MOHAMMAD ERFANI AYOOB ( Afghanistan) called for the full implementation of the Special Committee’s mandate and urged it to continue improving its working methods. He said targeted sanctions needed to be engaged with clear objectives and mechanisms to ensure that the results did not involve with adverse consequences on State populations or third States. He noted his country’s involvement with the activities of Security Sanctions Committee of 1267 on the Taliban and Al-Qaida, and stated its commitment to fulfil its obligations.
He said he welcomed the progress made by the Security Council in its new procedures for the listing and de-listing of individuals and entities on sanctions lists. This required fair procedures and regular review; the sanctions committees should carefully study each case and create clear criteria. He said that through its examination of legal matters, the Special Committee’s contributions were instrumental in the reform process and the democratization of the United Nations.
MARY MCLEOD (United States) said the Special Committee should not aim to devise norms concerning the design and implementation of sanctions, or pursue activities in the area that were duplicative of or inconsistent with, the roles of the principal organs as set out in the Charter.
She noted that some States continued to assert that Article 50 required the Council to assist third States affected by the imposition of sanctions, while in fact the Article provided for the right to consult the Council.
It provided a mechanism to discuss the effects of sanctions on third States, but did not require the Council to take specific action. With that in mind, it should be recalled that no sanctions committees had been approached by Member States with concerns about special economic problems resulting from the imposition of sanctions. That was due to targeted sanctions, which minimized the unintended economic consequences for States. There was no need to establish either a fund or other financial mechanism to address an abstract concern.
Statements in Right of Reply
The representative of the Republic of Korea said he was responding to the statement of the delegate from the Democratic People’s Republic of Korea referring to the United Nations presence in his country being illegal.

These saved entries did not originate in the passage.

Estimates, from a fitted model

# ML-estimated Debye temperature θ_D [K]; ML-estimated highest phonon frequency [cm⁻¹]; ML-estimated thermal conductivity [W/(m K)]; ML-estimated bulk modulus B [GPa]
Nb₀.₇₂Mo₀.₂₈ is 313, 258, 63, 195
CeCo₂Ga₂ is 284, 268, 14.9, 96
LaSr₀.₂₂Ba₀.₇₈NiO₄ is 358, 648, 3.07, 120
Yb₂CaSi₂O₈ is 489, 978, 3.90, 134
Ca2As3Ru3 is 306, 297, 9.5, 98
Mn₂.₁₅Ir₅Si₀.₂B₁.₈ is 301, 527, 10.1, 265
NbCoRh2 is 450, 233, 53, 248
NbGa is 394, 275, 24.1, 166
ZnNi3F is 352, 371, 22.3, 152
Ta₅CN₃ is 437, 716, 23.7, 334
BaNiAsF is 258, 279, 3.52, 64
CaH₅C₃N₅S₃ is 279, 3205, 2.01, 15.5
Ce3TlSb5 is 196, 180, 1.01, 58
Ba₀.₁₉Sr₀.₈₁Pb₃ is 133, 131, 14.3, 36.5
Gd₂.₉₅Nd₀.₀₅Sc₁.₉₉₄Cr₀.₀₀₆Ga₃O₁₂ is 481, 744, 3.59, 161
CeCd₂ (No. 74) is 179, 142, 12.0, 52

- Pd2Bi3 (R-3c): ML-r2SCAN meta-GGA bulk elastic modulus 81 GPa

{"formula": "Bi5Ge2Se2", "sg": "Cmce", "case": "migration of the bismuth vacancy, path: the easiest", "xc": "ML-r²SCAN on a learned potential's paths", "migration barrier [eV]": 0.56}
{"formula": "scandium vanadate", "sg": "I41/amd", "case": "cobalt replacing oxygen (Co_O)", "xc": "ML-r²SCAN with HSE06 band edges", "remark": "further charges may be stable", "transition level above valence band (+1/0) [eV]": 3.14}
{"formula": "Ca2IrSe", "sg": "R-3m", "xc": "ML-r2SCAN", "formation energy [eV/atom]": -1.14}
{"formula": "Sn4PtTe2S", "sg": "P2/m", "xc": "ML-r²SCAN+rVV10", "plasma frequency [eV]": 3.95}
{"formula": "Co5Ru", "sg": "Amm2", "case": "Ru and Co on each other's sites, charge: 0", "xc": "ML-r2SCAN", "energy to exchange two nearby atoms [eV]": -0.20}
{"formula": "TlY2InS4", "sg": "P-6m2", "xc": "ML-r²SCAN+rVV10", "hole mass [m_e]": 0.55}
{"formula": "hexagonal BN(0001)/LuNbO4(010) junction", "xc": "ML-r²SCAN+rVV10", "remark": "this method failed a lab check", "work of separation [J/m²]": 0.36}
{"formula": "CsBa7As2SbCa3", "sg": "P1", "xc": "ML-r²SCAN+rVV10", "bulk modulus [GPa]": 13.9}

A fitted model's guesses for possibly hypothetical materials (not calculations)

compound; space group; theory; log moment slope with log volume
FeAlNbO6; P42nm; ML-r2SCAN+U; 0.53
AlCr₃Te₈Zn₂; R3̄m; ML-DFT-r2SCAN; 0.46
Ga₂LaNi₉; P4/mmm; ML-DFT-r2SCAN; 1.41
CrMoO4F; P4/nmm; ML-r2SCAN+U; 0.12
Cr₇Fe₄MnN₂; Fd3̄m; ML-DFT-r2SCAN; 1.68
Fe₂MgTi; P4/mmm; ML-DFT-r2SCAN; 1.15
O₂VZn; Fm3̄m; ML-DFT-r2SCAN; 0.31
LaMn₆Ta₆; Imm2; ML-DFT-r2SCAN; 1.47
CoCrRh₂; P4/mmm; ML-DFT-r2SCAN; 1.43
As₂FeLaRh; P4/nmm; ML-DFT-r2SCAN; 0.93
AgC₈RuSb₂; P4mm; ML-DFT-r2SCAN; 1.30
Co₂MnTi; Fm3̄m; ML-DFT-r2SCAN; 0.85
potassium hexafluoromanganate (K₂MnF₆); P6₃/m; ML-r2SCAN+U; 0.05
CoGeSc₂Si; C2/m; ML-DFT-r2SCAN; 3.60
Ga₃S₆Ti₆V; C2/m; ML-DFT-r2SCAN; 2.47
AgGdSn; P63mc; ML-DFT-r2SCAN; 0.01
# A fitted model's guesses (not calculations)

ML-r2SCAN+rVV10 predicts that Ac(OH)2·H2O (Pmc21) (remark: without LO-TO splitting) has a top zone-centre optical mode of 3775 cm^-1.

ML-r2SCAN meta-GGA gives C5H8N4OS (P21/c) (remark: without LO-TO splitting) a top zone-centre optical mode of 3354 cm^-1.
Machine-learning estimates for possibly hypothetical materials (not first-principles results):

We ran ML-r2SCAN meta-GGA on intermetallic Y₅Ta₂Mo₂Ir (I4/mmm, tetragonal) and found that its plasma energy ħω_p is 3.2 eV.
When the cubic YP(100)/TiO₂(101) (I4₁/amd) interface is calculated with ML-r2SCAN+rVV10 with HSE06 band edges (remark: this method failed a lab check), the φBn is 0.2 eV.
We ran ML-r2SCAN+rVV10 on the neutral Vac(Si) defect in Sc₄SiTe₄ (C2/m, monoclinic) (Si-rich) and found that its ΔEf is 2.3 eV.
When a tetragonal LaOF(100)/orthorhombic InVO₄(011) stack, lattice match 2 is calculated with ML-r2SCAN+rVV10 with HSE06 band edges, the valence band discontinuity ΔEv (positive if higher in LaOF) is 1.2 eV.
We ran ML-r2SCAN with HSE06's shift on 32.5Ga₂O₃·55.6HfO₂·11.9TiO₂ glass (remark: a learned potential made the glass; this method failed a lab check) and found that its predicted Tauc band gap is 4.4 eV.
When Al₂LiN₄P (Pmn2₁, orthorhombic) is calculated with ML-r2SCAN meta-GGA, the electronic part of the relative permittivity (εel) is 4.0.
When amorphous Pb59Hf41 oxide is calculated with ML-r2SCAN meta-GGA (remark: a learned potential made the glass), the static dielectric constant ε0 is 21.
When In and Ir on each other's sites in YIrIn2 (Immm) (charge: 0) is calculated with ML-r2SCAN meta-GGA, the ΔE for site exchange of a nearby atom pair is 1.5 eV.
When Hf2Ti3Ge5 (R-3) is calculated with ML-r2SCAN meta-GGA, the incompressibility is 129 GPa.
When Ba₁₀As₄₇Se₄₃ glass is calculated with ML-r2SCAN with HSE06's shift (remark: a learned potential made the glass; this method failed a lab check), the predicted Tauc band gap is 1.5 eV.
We ran ML-r2SCAN+rVV10 on intermetallic SrPt₃Bi₃ (P6₃/m, hexagonal) and found that its modulus of rigidity (G) is 16 GPa.
We ran ML-r2SCAN+rVV10 with HSE06 band edges on a tetragonal Ca₄As₂O(001)/cubic BaSnO₃(110) stack and found that its valence band discontinuity ΔEv (positive if higher in Ca₄As₂O) is 3.0 eV.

The Republic of Korea representative said the “Unified Command” had been the subject of both Security Council and General Assembly resolutions, and all had been implemented by his country. The 1953 armistice agreement between the two countries had led to contradictions. It was misleading to imply there was only one Assembly resolution applicable to the situation. Further, the Special Charter meeting was neither the time nor the place to discuss the matter.
The delegate of the Democratic People’s Republic of Korea said he regretted having to exercise his right of reply. However, the Security Council resolution that served as the basis for the “Unified Command” had not authorized the current arrangement, which had no validity. All forces were to have been removed so as “to open the door to North and South relations” without the interference of foreign forces. It was regrettable that his counterpart tried to legitimize the unified force when it was another demonstration of foreign intervention in the internal affairs of a sovereign State.
The Republic of Korea delegate said the United Nations command had been recognized by resolutions as being in full compliance with its mandate. All agreements between the Democratic People’s Republic and the Republic of Korea were to be reviewed. It was to be hoped that the two could hold open and frank discussions.
The representative of the Democratic People’s Republic of Korea said the Unified Command did not comply with the relevant articles of the Charter. It was an illegal and anachronistic mechanism. The command had committed serious crimes during the Korean War and must now withdraw its presence.